Activity: In the records below, find the line with "With hybrid DFT (HSE06), we obtain for BrHfN"; retype that line and all the following lines through the end, exactly, and add nothing.

Collected data entries:
━━━━━━━━━━

Computed values

Experiment gives O3Sc2 (Ia-3) a volume of 11.96 Å³/atom (diffraction). With DFT (r2SCAN), we obtain for monoclinic O3Sc2 a volume per atom of 11 Å3/atom.

With DFT (r2SCAN), we obtain for Hf5NiOs4 (P4/mmm) a highest magnetic moment on any atom of 0.75 Bohr magnetons, a μ_0M_s of 0.00 T, an abs((N_↑ − N_↓)/(N_↑ + N_↓)) at E_F of 0.0 % and a lowest energy among non-FM spin configurations, referenced to FM of -41 meV per magnetic atom.

Calculations on AcI2O (C2/m) with r2SCAN+rVV10 yield a modulus of rigidity of 17 GPa and a Young's modulus of elasticity of 40 GPa.

Calculations on AuBa2N (Fd-3m) with r2SCAN+rVV10 yield a formation enthalpy of -0.6 eV per atom.

In experiments on BaO (Fm-3m), the smallest direct gap is 3.98 eV (NaCl type, single crystal, 2 K, direct gap at X point). With G₀W₀@r2SCAN, we obtain for rock-salt BaO (Fm-3m) a min. E_g^dir (G0W0, r2SCAN start) of 3.84 eV and a direct QP gap minus fundamental QP gap (G_0W_0 from r2SCAN) of 0.00 eV.

With DFT (r2SCAN), we obtain for Co2Na3O4 (C2/c) a formation enthalpy of -1.4 eV per atom.

With hybrid DFT (HSE06), we obtain for CoO6Pt3 (Cmmm) a calculated smallest direct gap of 1.35 eV.

Calculations on Ge6Lu2Ni (Amm2) with DFT (r2SCAN) yield a mass density of 8.50 g cm⁻³, a signed distance to the hull of all other phases (positive above) of 24 meV per atom, an E_coh of 4.53 eV per atom and a DOS at the Fermi level of 0.21 per eV per atom.

With DFT (r2SCAN), we obtain for BiBrSe (Pnma) a magnetic moment per atom of 0.0 μB/atom.

Calculations on Co2P2Y (I4/mmm) with DFT (r2SCAN) yield a magnetic moment per atom of 0.0 μB/atom.

With hybrid DFT (HSE06), we obtain for F5ThTl (Amm2) a calculated smallest direct gap of 5.28 eV, a mass density of 6.82 g cm⁻³ and a signed distance to the hull of all other phases (positive above) of 134 meV per atom.

With DFT (r2SCAN), we obtain for Ba2Cu4O8Y (Y124) a magnetic moment per atom of 0.0 μB/atom.

With DFT (r2SCAN), we obtain for C2O6RbY (R-3m) a formation enthalpy of -2.3 eV per atom.

With DFT (r2SCAN), we obtain for AgF2FeO (Imma) a calculated VBM–CBM gap of 1.4 eV.

Calculations on BaAgBi (P63/mmc) with r2SCAN+rVV10 yield a modulus of rigidity of 26 GPa and a Young's modulus of elasticity of 65 GPa.

With DFT (r2SCAN), we obtain for Ir2LiV (Fm-3m) a formation enthalpy of -0.6 eV per atom.

With PBEsol+DMFT at 600 K, paramagnetic, we obtain for KLa2NiO5 (P21/c) (double counting: following, kelvin: 600) a calculated energy gap of the paramagnetic state from dynamical mean-field theory of 1.6 eV, a largest dynamically screened local magnetic moment along a single axis in the paramagnetic phase (DMFT) of 1.1 Bohr magnetons and a largest equal-time local moment along one axis in DMFT of 1.36 Bohr magnetons.

With DFT (r2SCAN), we obtain for NpGa2 (C2/m) a formation enthalpy of -0.5 eV per atom.

With DFT (r2SCAN), we obtain for As2Ti2Zr (Pnma) a volume per atom of 18 Å3/atom.

With DFT (r2SCAN), we obtain for CoPd (Pm-3m) a mass density of 10.04 g cm⁻³, a signed distance to the hull of all other phases (positive above) of 91 meV per atom, an E_coh of 4.34 eV per atom and a DOS at the Fermi level of 0.66 per eV per atom.

With AFQMC on cohesion (with the RPA's size correction), we obtain for Ag3CsO2 (P-3m1) an AFQMC cohesive energy of 2.85 eV per atom and a fraction of the cohesive energy due to electron correlation of 69 %.

Experiment gives BBe2CsF2O3 (R32) an optical gap of 8.23 eV (UV absorption edge). Calculations on BBe2CsF2O3 (R32) with hybrid DFT (HSE06) yield a calculated VBM–CBM gap of 8.0 eV.

With hybrid DFT (HSE06), we obtain for BrHfN (Pmmn) a calculated VBM–CBM gap of 3.2 eV.

Calculations on Br4Ca2Cl3Cs3 (I4/mmm) with r2SCAN0 yield a formation enthalpy of -2.4 eV per atom.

━━━━━━━━━━

Output below:
With hybrid DFT (HSE06), we obtain for BrHfN (Pmmn) a calculated VBM–CBM gap of 3.2 eV.

Calculations on Br4Ca2Cl3Cs3 (I4/mmm) with r2SCAN0 yield a formation enthalpy of -2.4 eV per atom.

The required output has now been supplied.